InkHulk (original poster member #80400) posted at 11:40 PM on Sunday, May 24th, 2026
What’s a few weeks between friends?
Antiversary is still about a month away, but even last year I didn’t even note it until someone mentioned it to me, so I think I’m past the weight of the day. Even our old marriage anniversary passed this year and I didn’t notice it until a couple days later. I think I can safely say I’m on solid ground.
I still think of the life she obliterated and daily feel deep anger toward her. Being with my children reminds of it, I hate that she destabilized their lives. Traumatized them. Will be an emotional anchor to them for as long as she lives. I give myself permission to feel that anger, it is more than deserved.
My relationships with my children continue to flourish.
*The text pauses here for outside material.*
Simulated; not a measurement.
{"formula": "K4CaU3S12", "space_group": "Im-3m", "property": "spin–orbit splittings at the band edges", "method": {"name": "r²SCAN with spin–orbit coupling", "program": "dft", "known_error": "In our tests on 11 semiconductors with no atom heavier than tellurium, r²SCAN's split-off energies were typically 5% under the measured ones (in Carrier and Wei, arXiv:cond-mat/0403409), while its gaps are usually too narrow, and its spin splittings have had only one test against measurement (Sakano et al., arXiv:1205.3005)."}, "notes": ["The bands, and so the gap, were made self-consistent with spin–orbit coupling, with no atom moved.", "The crystal has an inversion, which with time reversal keeps every level twofold, so no band's spins are split.", "The remaining notes are on the crystal's structure and ground state.", "The ground state's two gaps alone don't show whether spin–orbit coupling has inverted the bands.", "With spin–orbit coupling a gap in r²SCAN+rVV10 is usually too narrow, unless the bands are inverted, so it needn't be nearer the real one than the gap without."], "caution": "Some of these results are doubtful; see the notes after them.", "values": {"r²SCAN_gap_without_the_coupling_eV": 0.62, "r²SCAN_gap_with_the_coupling_eV": 0.3, "valence_top_at": "H", "conduction_bottom_at": "Γ", "valence_split_off_energy_eV": 0.047, "valence_spin_splitting_meV": 0, "valence_spin_splitting_coefficient_α_eV_Å": 0, "conduction_spin_splitting_meV": 0, "conduction_spin_splitting_coefficient_α_eV_Å": 0}, "structure": {"cell": {"a": 10.315}, "sites": [["K", "8c", 0.25, 0.25, 0.25], ["Ca", "2a", 0, 0, 0], ["U", "6b", 0, 0.5, 0.5], ["S", "12d", 0.25, 0, 0.5], ["S", "12e", 0.2639, 0, 0]], "relaxed_in": "r²SCAN+rVV10", "starting_structure": "a calculated one from the Alexandria database"}, "ground_state": {"method": "r²SCAN+rVV10", "program": "dft", "energy_above_hull_meV_per_atom": 94, "magnetic_order": "none"}, "notes_on_the_results": {"notes": ["In so narrow a gap the coupling may have inverted the bands, which this calculation doesn't check.", "Without the coupling, the valence edge at H is a threefold level. With it, the edge there is fourfold, counting spins, and a twofold level lies 47 meV lower, which is the split-off energy.", "Without the coupling, the conduction edge at Γ is a threefold level. With it, the second pair of levels there lies 145 meV higher than the first, and the third 145 meV higher. The closest fit to one threefold level has a split-off energy of 145 meV. That doesn't count as a value, since without the coupling another level lies only 134 meV beyond it, and may be among those pairs.", "The remaining notes are on the crystal's structure and ground state.", "At its size, the gap in r²SCAN+rVV10 is typically 20 to 40% too narrow, by our tests, and can be under half the real one."]}, "run_times": {"this_property": ["r²SCAN single point, 2 runs (20 atoms): 16 s (3×3×3 k-mesh) and 28 s (5×5×5 k-mesh) on 4 vCPUs (Intel Xeon).", "r²SCAN single point with band energies (20 atoms, 4×4×4 k-mesh, bands at 20 k-points): 18 s on 16 vCPUs (Intel Xeon).", "r²SCAN single point with band energies (20 atoms, 4×4×4 k-mesh, bands at 4 k-points): 29 s on 4 vCPUs (Intel Xeon).", "r²SCAN+SOC single point with band energies (20 atoms, 3×3×3 k-mesh, with a search for the band edges over many further k-points): 27 s on 16 vCPUs (Intel Xeon).", "Together these used 17 vCPU-minutes."]}}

My oldest son went from having a distant, contentious stance toward me to calling me his best friend. He told me he was proud of me for rebuilding myself and showing back up for them. Hard for me to imagine a greater honor.
I am in love with a wonderful woman. We fit together very well. She is a BW herself. We both have a lot of patience for each others soft spots and we both own our shit. I can see my life with her and it looks beautiful.
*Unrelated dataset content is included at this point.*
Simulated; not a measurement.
{"formula": "KCuPO4", "space_group": "Pbca", "property": "band gap", "method": {"name": "HSE06, without phonons or spin–orbit coupling", "program": "dft", "known_error": "In our tests on nine magnetic oxides of copper, HSE06's gap was always wider than the measured one, by 1.4 eV on average."}, "notes": ["Excitations within a partly filled d shell can absorb light far below this gap.", "Coordinates of k are in the reciprocal axes of the conventional cell.", "The remaining notes are on the crystal's structure and ground state.", "r²SCAN can choose the wrong magnetic order, or give one to a crystal that really has none."], "structure": {"cell": {"a": 6.854, "b": 6.679, "c": 17.936}, "sites": [["K", "8c", 0.034, 0.0084, 0.1743], ["Cu", "8c", 0.2163, 0.7297, 0.5034], ["P", "8c", 0.0232, 0.5141, 0.8954], ["O", "8c", 0.0264, 0.1897, 0.5474], ["O", "8c", 0.0247, 0.5891, 0.8166], ["O", "8c", 0.1349, 0.6495, 0.095], ["O", "8c", 0.2273, 0.0607, 0.42]], "relaxed_in": "r²SCAN", "starting_structure": "a measured one from the Crystallography Open Database"}, "values": {"band_gap_eV": 3.99, "gap_type": "direct", "valence_top_at": "zone-boundary point k = (0.5, 0, 0.5)", "conduction_bottom_at": "zone-boundary point k = (0.5, 0, 0.5)", "least_direct_gap_eV": 3.99, "sizes_of_the_largest_moments_within_atomic_spheres_μB": {"Cu": 0.75}}, "ground_state": {"method": "r²SCAN", "program": "dft", "energy_above_hull_meV_per_atom": 0, "band_gap_eV": 1.7, "magnetic_order": "antiferromagnetic"}, "notes_on_the_results": {"notes": ["The valence bands are as high at a point near k = (0.4, 0, 0), to within 0.01 eV.", "The conduction bands are as low at the zone-boundary point k = (0.5, 0, 0), to within 0.01 eV."]}, "run_times": {"this_property": ["HSE06 single point with band energies (56 atoms, 8 k-points, bands at 5 k-points, spin-polarised): 4.2 min on 32 vCPUs (Intel Xeon)."]}}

I’m a different person from pre D-day, no question. I’m tougher. I let myself feel anger, but I also pursue feeling joy. I reject a lukewarm life. This tested me to my utter limits, but I survived. As they say, never let a good crisis go to waste.
For those still in the excruciating pain, it gets better. Put words to your pain, let it flow out in tears and screams and any constructive means you can find. You can heal, fight for it.
People are more important than the relationships they are in.